Although South Africa initially headed an Ad hoc Committee on Libyan crisis, the panel could not achieve much.
It was learnt that a meeting held last week in Addis Ababa also broke the AU into two camps but with Zuma being humiliated because of a large following Nigeria attracted against Gaddafi.
(Excerpt) Read more at thenationonlineng.net ...
I’ll just say, good luck, Jonathan.
Pass the Popcorn ping.
South African Pres supports gaddafi? that is just weird.
Goodluck Barack. That’s what WE need! /s
South African Pres supports Gadhafi? That is just weird.
This is an historic opportunity to tap into the wealth of one of the richest men in the world. What would Gaddafis safety be worth to the host country/president? Billions upon billions Theres probably a bidding war going on; Venezuela, Cuba, Lichtenstein, France
This is far from weird. Mandela and Gaddafi so way back as buds. He gave him the Order of Good Hope. There hasn’t been much reference in all the news about this connection between “Brother Leaders.”
http://politicalscrapbook.net/2011/02/nelson-mandela-loves-colonel-gaddafi/
Communism and socialism are two sides to the same counterfeit coin.
It is not too weird if you consider African history.
During the anti-apartheid struggle, the West was largely sitting on the fence or silently complicit. (Israel was extremely stupid to help the South Africans put together an atomic bomb - who did they think the bomb would be used against?).
This opened an opportunity for all kind of nasty people, and they seized it with both hands. The Soviets wasted little time in training the future leaders of the ANC, the Chinese built a rail line from Zambia to Tanzania to break the South African monopoly of transport links to the sea and the Cubans sent troops to Angola in support of MPLA (who were fighting for independence from Portugal and fighting against the South African army). Gaddafi was very generous to pro-freedom movements through out East and Southern Africa.
Jacob Zuma, spent ten years on Robben Island and spent some time in Mozambique in exile, so he remembers Gaddafi as a kind benefactor.
Most of East and Southern Africa (both rulers and citizens) tend to like Gaddafi for these reasons.
In contrast, Nigeria has always seen Gaddafi as strategic rival. Nigeria spent a great deal of time quenching the flames that Gaddafi stoked in West Africa (Liberia, Sierra Leone etc), so there is no love lost between Nigeria and Libya. In that context, Nigeria’s opposition to Gaddafi is understandable.

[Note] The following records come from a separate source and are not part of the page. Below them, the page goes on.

DFT results

With PBEsol on rescaled r2SCAN geometries, we obtain for one O atom captured by the Rh monovacancy in orthorhombic RhSi (Pnma) (remark: not checked against measurements) a log10 of the vacancies per host atom needed to trap half of the O (100 °C) of -40.2, a log10 of the vacancies per host atom needed to trap half of the O (400 °C) of -22.4 and a log10 of the vacancies per host atom needed to trap half of the O (800 °C) of -14.1.

Calculations on the etch step HBr(g) → Br (on 4 Ni) + H (on 4 Ni) (HBr breaking its H-Br bond) on bare nickel (100) facet (0.96 nm² supercell) with r2SCAN+rVV10 (remark: not checked against measurements) yield a reaction energy (from the separated reactants to the product) of -2.94 eV.

Calculations on the aqueous acid–base equilibrium [PtCl2(H2O)2] ⇌ H⁺ + [PtCl2(OH)(H2O)]⁻ with ωB97M-V/SMD//B3LYP-D4 with 12 explicit outer waters (remark: this method missed its lab check; the method's mean absolute error on like measurements is 1.6 log units) yield a pKa at 25 °C of 4.9 and a standard Gibbs energy of reaction at 25 °C of 28.0 kJ/mol.

With PBE0-D3(BJ)//ωB97X-D3(BJ), we obtain for gaseous MoFCl (name: chlorofluoromolybdenum) (remark: not checked against measurements) a vertical ionization energy of 8.97 eV, an adiabatic ionization energy of 8.74 eV, a vertical electron affinity of 1.20 eV, an adiabatic electron affinity of 1.91 eV and an anion vertical detachment energy of 2.45 eV.

With PBEsol (partly with r2SCAN force constants) + T-matrix and Boltzmann transport, we obtain for Mg on Ga's site in ZnInGaO4 (R3m) (ordered model, charge -1, no free-carrier scattering, 1e20 defects/cm³) (remark: the same calculation in r2SCAN missed its lab check on dopants that give free carriers; the real, disordered material conducts heat much less well) a mean phonon-defect scattering rate from the mass change alone (0.5 THz) of 0.0026 ns⁻¹, a mean phonon-defect scattering rate from the mass change alone (1 THz) of 0.039 ns⁻¹, a mean phonon-defect scattering rate from the mass change alone (1.5 THz) of 0.19 ns⁻¹, a mean phonon-defect scattering rate from the mass change alone (2 THz) of 0.54 ns⁻¹, a mean phonon-defect scattering rate from the mass change alone (3 THz) of 1.2 ns⁻¹ and a mean phonon-defect scattering rate from the mass change alone (4 THz) of 4.5 ns⁻¹.

With DFT-r2SCAN, we obtain for the WC(33-62) twin GB (WC prototype) a radius of the largest interstitial hole, to the nearest nucleus of 1.93 Å.

Calculations on the gas-phase dissociative electron attachment e⁻ + EtCHO → CH2CH2CHO + H⁻ (parent molecule: propanal) with ωB97M-V//ωB97X-D3(BJ) (remark: not checked against measurements) yield a thermochemical threshold energy at 0 K of 3.54 eV.

Calculations on SnO2 (P42/mnm) at a substitutional Sb doping level of 8.6×10²⁰/cm³ (3.12% of Sn positions) (periodically repeated neutral dopants, lattice constants fixed at the undoped r2SCAN values, no SOC) with TASK on r2SCAN geometries (remark: not checked against measurements) yield a Fermi level above the conduction band edge of 1.010 eV.

Calculations on dissociative electron attachment to gas-phase NiCl2(C2H4) yielding Cl⁻ and NiCl(C2H4) with ωB97M-V//ωB97X-D3(BJ) (remark: not checked against measurements) yield a thermochemical threshold energy at 0 K of -0.91 eV.

With HSE06-D3(BJ)//r2SCAN+rVV10, we obtain for the etch step (*Ge)2(*GeH)GeH + H2O(g) + H2O(g) → (*Ge)(*GeH)GeH(OH) + *GeH + H2O(g) (H2O breaking the Ge-Ge back bond, with a second H2O as the proton's relay) on Ge(100)-(2×1), with one H on each dimer atom (1.28 nm² cell) (remark: its k-points omit Γ, so the gap may be too wide) a lowest unoccupied level of the slab (after the step, with any gaseous product gone, relative to vacuum) of -3.66 eV.

Calculations on MoO2Cl2 adsorbed on a full inhibitor layer of 1,2,4-triazole (bound by triazole + OH* → C2H2N3* + H2O; 3.4 per nm²) on amorphous SiO2 with 4.1 OH per nm² (1.45 nm² cell) with transition-state theory on HSE06-D3(BJ)//r2SCAN+rVV10 (remark: not checked against measurements; one patch of a glass that a learned potential made; the slab has a lower form; with estimated vibrations) yield a Arrhenius activation energy of molecular desorption (400 °C) of 1.00 eV, a log10 of the rate constant of molecular desorption in s⁻¹ (250 °C) of 7.6, a log10 of the rate constant of molecular desorption in s⁻¹ (400 °C) of 9.8 and a log10 of the rate constant of molecular desorption in s⁻¹ (550 °C) of 11.2.

With PBEsol at r2SCAN's lattice, we obtain for Al on a lattice site paired with the C interstitial in diamond cubic Si (Fd-3m) (charge -1, Cs symmetry, local vibrational mode: the 3rd highest of 3, mostly of atoms other than the defect's C) a harmonic wavenumber (64-site cell, one k-point) of 526 cm-1.

Calculations on gaseous Li(OH)⁻ (doublet, anion of: hydroxolithium) with ωB97X-D3(BJ) (remark: more diffuse functions might bind the anion more) yield a Li-O distance of 1.636 Å.

Calculations on gaseous SiH2I (name: iodosilyl radical) with ωB97X-D3(BJ) yield a zero-point energy of 0.437 eV.

Calculations on an isolated system of one neutral hydrogen atom and one neutral yttrium atom (lowest-energy state found, with respect to the isolated atoms) with scalar-relativistic Hartree-Fock (remark: not checked against measurements) yield an interaction energy (0.6 Å apart) of 66.39 eV, an interaction energy (0.7 Å apart) of 40.46 eV, an interaction energy (0.8 Å apart) of 25.32 eV, an interaction energy (0.9 Å apart) of 16.12 eV, an interaction energy (1 Å apart) of 10.25 eV and an interaction energy (1.1 Å apart) of 6.315 eV.

With PBEsol on r2SCAN geometries, we obtain for amorphous Si3N4 with one added Ca atom (average of the lowest-energy sites of the cells) (remark: not checked against measurements; a learned potential made the glass; the guest binds to a flaw of the glass in some cells; a charge between them is left out, as it didn't stay on the guest) a transition level above valence band (+2/0) of 1.23 eV.

Calculations on an In atom (bonded to 6 O at 2.12 to 2.33 Å) in amorphous phase of In-Ga-Zn-O with 3:1:1 cation stoichiometry (melt-quench model no. 1, without defects) with LAK on r2SCAN geometries (remark: such values missed their lab check, which had only other elements; a learned potential made the glass) yield a quadrupole coupling C_Q of ¹¹⁵In of 118 MHz.

With DFT-r2SCAN, we obtain for an O atom (neighbours Zn at 2.02 Å (which has 4 O), Zn at 2.05 Å (4 O), Zn at 2.11 Å (4 O), In at 2.13 Å (5 O); 2.62 Å from the defect) at an O vacancy (charge 0; the missing O was bonded to 2 In, 1 Ga and 1 Zn; nearest metals In at 1.7 Å, Zn at 1.9 Å, In at 2.5 Å, Ga at 2.6 Å and Zn at 3.5 Å) in amorphous In-Ga-Zn oxide (In:Ga:Zn = 4:2:3) (remark: not checked against measurements; a learned potential made the glass; it may ionize in a larger cell; with the core hole its sign may differ) an initial-state O 1s binding-energy shift (relative to its element's mean in the defect-free film) of 0.07 eV and an initial-state O 1s binding-energy shift (relative to the same atom without the defect) of 0.35 eV.

With DFT-r2SCAN, we obtain for Zn migration by the vacancy mechanism in TiN (Fm-3m) (on N's site, paired with a vacancy of N) a Bader charge of Zn (in the lowest state) of -1.01 e, a magnetic moment of Zn (in the lowest state) of 0.0 μB, a relaxation volume (in the lowest state) of 10.2 Å³ and a shortest Zn-Ti distance (in the lowest state) of 2.27 Å.

Calculations on a substitutional O impurity at the N site in β-Si3N4 (+1 charged defects on the threefold-axis N site (2c), 1×10^20 per cm³, phonon scattering by free carriers not included) with HSE06 (partly with r2SCAN force constants) + T-matrix and Boltzmann transport (remark: the same calculation in r2SCAN missed its lab check on dopants that give free carriers; the defect's scattering is probably a little low; this method makes the pure crystal's conductivity far too high) yield a mean phonon-defect scattering rate (2 THz) of 0.020 ns⁻¹, a mean phonon-defect scattering rate (3 THz) of 0.34 ns⁻¹, a mean phonon-defect scattering rate (4 THz) of 0.31 ns⁻¹, a mean phonon-defect scattering rate (6 THz) of 3.9 ns⁻¹, a mean phonon-defect scattering rate (8 THz) of 14 ns⁻¹ and a mean phonon-defect scattering rate (12 THz) of 21 ns⁻¹.

With ωB97M-V//ωB97X-D3(BJ), we obtain for the gas-phase dissociative electron attachment e⁻ + AsH2(vinyl) → AsH(vinyl) + H⁻ (remark: not checked against measurements) a thermochemical threshold energy at 0 K of 2.18 eV.

Calculations on the vacancy-mediated Al self-diffusion jump in cubic ScAl (Pm-3m) (jump vector (1, 0, 0) in fractional coordinates, jump length 3.37 Å) with PBEsol + a wind-force scattering model (remark: the same calculation in r2SCAN missed its lab check; the scattering model may not suit this case; may depend on the cell's size; the crystal distorts easily, so it may depend on the cell; its sign is often wrong in transition metals) yield an electron-wind coefficient K, the wind's effective charge times the resistivity (negative if pushed along the electron flow) (current along the jump) of 148 μΩ cm.

With RPBE, we obtain for B at the Ru(0001)/TiN(111) coincidence interface with N-terminated TiN (interfacial solute density of one atom per 1.01 nm², 16:13 surface cells in coincidence at 13.9°, TiN side strained by 0.3% and 0.3%) (remark: not checked against measurements; an idealized interface, with no sites tried inside the TiN) a segregation energy from an interstitial site in bulk Ru (negative if bound) (most stable site) of -0.72 eV.

With r2SCAN+rVV10, we obtain for the reaction [C2H3O2]* + Mo(cht)(CO)3 → [C2H3O2]Mo(cht)(CO)2* + CO (Mo(cht)(CO)3 = tricarbonyl(cycloheptatriene)molybdenum) at a full inhibitor layer of acetic acid (bound by AcOH + OH* → C2H3O2* + H2O; 5.4 per nm²) on amorphous Al2O3 with 7.2 OH per nm² (1.11 nm² cell) (remark: an unconfirmed saddle; one patch of a glass that a learned potential made; the reference layer relaxed to a lower form; the slab has a lower form) a Bader charge of the reacting O atom at the transition state of -1.26 e, a Bader charge of the reacting Mo atom at the transition state of 1.46 e and a Bader charge of the reacting C atom at the transition state of 1.06 e.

There is another deeper, darker and more sinister aspect to the frosty relations between much of Sub-Saharan Africa and the new regime in Libya. Black Africans don’t like Arabs very much and vice versa. This is a thousand year old problem. Gaddafi was many things, but he was not a rabid racist like the many in the new regime in Libya.
As we speak Blacks are being wrongly detained, lynched and left to die on the streets of ‘liberated’ Libya. This includes both Black Libyans and Black Sub-Saharan Africans. Naturally, this news hasn’t gone down very well on the streets of Johannesburg, Lagos, Kampala, Nairobi, Addis Ababa and Luanda.
(On another unrelated note - there is tremendous goodwill and residual sympathy for the Chinese and the Cubans in East and Southern Africa. If you don’t know African history you won’t appreciate it.)